[img 0]  WORK PROJECT: Pasolini, Bakhtin and Film
Myrto Konstantarakos, Middlesex University, England



Though there is no sign whatsoever that Mikhail Bakhtin and Pier Paolo Pasolini knew each other's work they share a striking communality of thought. The similarities in their views on language are widely recognized. We find Bakhtin's dialogism at work in Pasolini's prose and films, for instance in his use of free indirect speech-vision and in his use of actors. Another concept central to both thinkers is carnival. During the festivity and the carnival as portrayed by Rabelais, the marginalized and the oppressed take centre stage and overthrow authority by turning the world upside down. While Pasolini was drawn to this behaviour in his own life, his films in particular contain the abusive language, nicknames and representation of the «lower bodily functions» (copulation, food, urination, defecation) identified and praised by Bakhtin as essential elements of popular carnival.
Contrary to Pasolini, Bakhtin shows a lack of interest in cinema. This is all the more surprising given thet his peers were very enthused by this flourishing medium in the Soviet régime of the time. Did Bakhtin view film with the same suspicion as he viewed drama because of the monologism implied by the loud intonation of performance? I would argue that film is far more a form of writing because of its "recorded" status. Film is therefore, like novel, a dialogic genre.
Although Bakhtin did not actually write on film, the categories identified by him have been applied to cinema amongst others by Gérard Genette, Julia Kristeva, Gilles Deleuze, Rinaldo Rinaldi, Naomi Greene and Robert Stam, but they have concentrated mainly on dialogism and carnival. The concept of chronotope has to date not received nearly as much attention. Corpi e luoghi by Giuseppe Perrella and Michele Mancini is one of the only essays going in this direction, but unfortunately they analyze only Pasolini's films and do not say anthing about time which is, in Bakhtin's view, indissociable from space.
My contention is that space and time are central to the work of Pier Paolo Pasolini as he constantly opposes inside with outside: city centers with periphery, but also enclosed spaces with streets. These oppositions imply movement of the characters between interior and exterior, which has to be slow for one has to realize one is changing worlds, as it were.
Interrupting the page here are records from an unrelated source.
[r2SCAN] Y2ScAuN (space group #123): nearest neighbours (Sc–N) = 2.13 Å, nearest neighbours (Y–N) = 2.41 Å, nearest neighbours (Y–Au) = 3.22 Å
[r2SCAN] Ac6BiO12 (space group #148): nearest neighbours (Bi–O) = 2.15 Å, nearest neighbours (Ac–O) = 2.44 Å
[r2SCAN] LaCuCmO4 (space group #107): nearest neighbours (Cu–O) = 1.98 Å, nearest neighbours (Cm–O) = 2.32 Å, nearest neighbours (La–O) = 2.37 Å
[r2SCAN] Cu4Mg2V6O21 (space group #1): nearest neighbours (V–O) = 1.64 Å, nearest neighbours (Cu–O) = 1.89 Å, nearest neighbours (Mg–O) = 1.99 Å
[r²SCAN+U+rVV10] KV2Br6 (space group C2/m): nearest neighbours (V–Br) = 2.58 Å, nearest neighbours (K–Br) = 3.21 Å
[r2SCAN] LaIrPdGe2 (space group P4/nmm): nearest neighbours (Ir–Ge) = 2.50 Å, nearest neighbours (Pd–Ge) = 2.52 Å, nearest neighbours (La–Pd) = 3.25 Å
[r2SCAN] zeolite SSZ-24 (SiO2): nearest neighbours (Si–O) = 1.60 Å
[r²SCAN+rVV10] C19H14Cl3N2ORh (space group #2): nearest neighbours (H–C) = 1.08 Å, nearest neighbours (C–O) = 1.15 Å, nearest neighbours (N–C) = 1.32 Å, nearest neighbours (C–C) = 1.37 Å, nearest neighbours (C–Cl) = 1.77 Å, nearest neighbours (Rh–C) = 1.82 Å
[r²SCAN+U+rVV10] ordered Cs1.5Li0.5CuBr4 (space group #12): nearest neighbours (Cu–Br) = 2.31 Å, nearest neighbours (Li–Br) = 2.70 Å, nearest neighbours (Cs–Br) = 3.49 Å
[r2SCAN] ZrPdAu2 (space group #59): nearest neighbours (Au–Au) = 2.83 Å, nearest neighbours (Zr–Pd) = 2.85 Å
[r²SCAN+rVV10] Y6RhBi2 (space group P-62m): nearest neighbours (Y–Rh) = 2.88 Å, nearest neighbours (Y–Bi) = 3.26 Å
[r2SCAN] SrAgAuAl2 (space group #44): nearest neighbours (Au–Al) = 2.52 Å, nearest neighbours (Ag–Al) = 2.57 Å, nearest neighbours (Sr–Au) = 3.40 Å
[r2SCAN] MnFe (space group #129): nearest neighbours (Fe–Fe) = 2.58 Å, nearest neighbours (Mn–Fe) = 2.62 Å
[r2SCAN] Sc6NiRh (space group I4/mmm): nearest neighbours (Sc–Ni) = 2.77 Å, nearest neighbours (Sc–Rh) = 2.77 Å, nearest neighbours (Sc–Sc) = 3.05 Å
[r2SCAN] SrTi2Pt2 (space group #139): nearest neighbours (Ti–Pt) = 2.57 Å, nearest neighbours (Sr–Pt) = 3.42 Å
[r2SCAN] Na2LaPuS4 (space group #10): nearest neighbours (Pu–S) = 2.82 Å, nearest neighbours (La–S) = 2.88 Å, nearest neighbours (Na–S) = 2.94 Å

Spatial oppositions are matched by temporal ones, as characters' movements take place mainly at night or in the middle of very hot days when, whatever the time of year, no one is around. Light contrasts with obscurity, winter with summer. Ultimately, however, Pasolini aims to resolve these contradictions in a quest for unity, which is particularly overt in his posthumous novel Petrolio.



Bibliography

- Naomi Greene, Pier Paolo Pasolini: Cinema as Heresy, Princeton: Princeton University Press, 1992.
- Michele Mancini and Giuseppe Perrella, Corpi e luoghi, Rome: Theorema edizioni, 1981.
- Silvestra Mariniello, "Toward a Material Linguistics: Pasolini's Theories of Languages", 106-26, in Pier Paolo Pasolini: Contemporary Perspectives, ed. by Patrick Rumble and Bart Testa, Toronto: University of Toronto Press, 1994.
- Pier Paolo Pasolini, Petrolio, Turin: Einaudi, 1992.
- Robert Stam, Subversive Pleasures: Bakhtin, Cultural Criticism and Film, Baltimore and London: The Johns Hopkins University Press, 1989.